| WHAT THE EXERCISE ASKS |
According to the review of What You Wish For, which organization will receive proceeds from the volume? Please give only its name.

Segment Start: PASSAGE FOR REVIEW

In lieu of an abstract, here is a brief excerpt of the content:

Reviewed by:
  • What You Wish For: A Book for Darfur
  • Karen Coats
What You Wish For: A Book for Darfur. Putnam, 2011. [288p]. ISBN 978-0-399-25454-3 $17.99 Reviewed from galleys R Gr. 6-9.

If there is one thing that unites human beings across cultures, history and circumstance, it's the persistent desire that things might be other than the way they are. We wish for things we don't have, we wish our lives and bodies were different, we wish that others might notice us, we wish to be left alone, we wish that certain things would never change. In this richly varied collection centered on the theme of wishing, eighteen widely known writers, from Meg Cabot to John Green to Francisco X. Stork, share fresh and insightful stories, almost all published here for the first time, of wishes and their consequences. Most offer hope through wishes realized, but some settle for the act of wishing itself, the humor of wishes gone awry, or a warning to indeed be careful what one wishes for. There are refashioned fairy tales, light-hearted sibling, friend, and crush dramas, a graphic short about the wishes our ancestors made for us and helped us realize, several poems, and an open-ended concluding story by Joyce Carol Oates that resists easy interpretation. Settings range from the nineteenth-century cities of Andersen's "Little Match Girl" and the Grimms' "Aschenputtel" to more contemporary urban, suburban, and rural environs to futuristic cityscapes, with main characters of multiple ethnicities. The book opens with a moving forward by Mia Farrow about her experiences with a boy from a refugee camp in Darfur and ends with an explanatory note from the co-founder of the Book Wish Foundation, the charity organized to establish libraries in Darfuri refugee camps that will receive proceeds from this volume. With high-quality stories that appeal to varied tastes, this is a great collection to have on hand in the classroom for spare moments of reading alone or aloud to spur reflection and discussion, as well as to awaken students to the ways in which wishing might lead to doing good where it's most needed. [End Page 177]

...

Segment End: PASSAGE FOR REVIEW
Segment Start: DATASET EXTRACT

## MgTiO3(0001) (ilmenite structure)/Al(111) interface
ML-r2SCAN+rVV10 with HSE06 band edges results
electron barrier: 0.86 eV

## Ag2AlCu2 [Cmc2_1]
ML-r2SCAN meta-GGA results
plasma frequency: 6.44 eV

## RuO2(101) on CuInSe2(110)
ML-r2SCAN+rVV10 results
remark: this method failed a lab check
work of separation: 0.84 J/m²

## ML PtSe2/Ag(111) interface
ML-r2SCAN+rVV10 results
unrelaxed work of separation: 0.90 J/m²

## amorphous Al50Si29Y21 oxide
ML-HSE06 hybrid DFT results
remark: a learned potential made the glass
estimated gap with tail states: 5.55 eV

## AlAs0.875P0.125/In0.25Al0.25Ga0.5As0.25Sb0.75 on In0.875Al0.125As(001)
ML-HSE06+SOC results
remark: this method failed a lab check
electron barrier from the first layer into the second: 0.22 eV

## C5H3ClN2O2 [P21/c]
ML-r2SCAN meta-GGA results
mean lattice thermal conductivity with one isotope of each element at 300 K by the Boltzmann equation in r2SCAN: 1.66 W/(m K)

## ordered ZnSe0.8Te0.2 [R3m]
ML-r2SCAN meta-GGA results
electronic permittivity: 6.73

Segment End: DATASET EXTRACT

| OUTPUT OF THE EXERCISE |
The Book Wish Foundation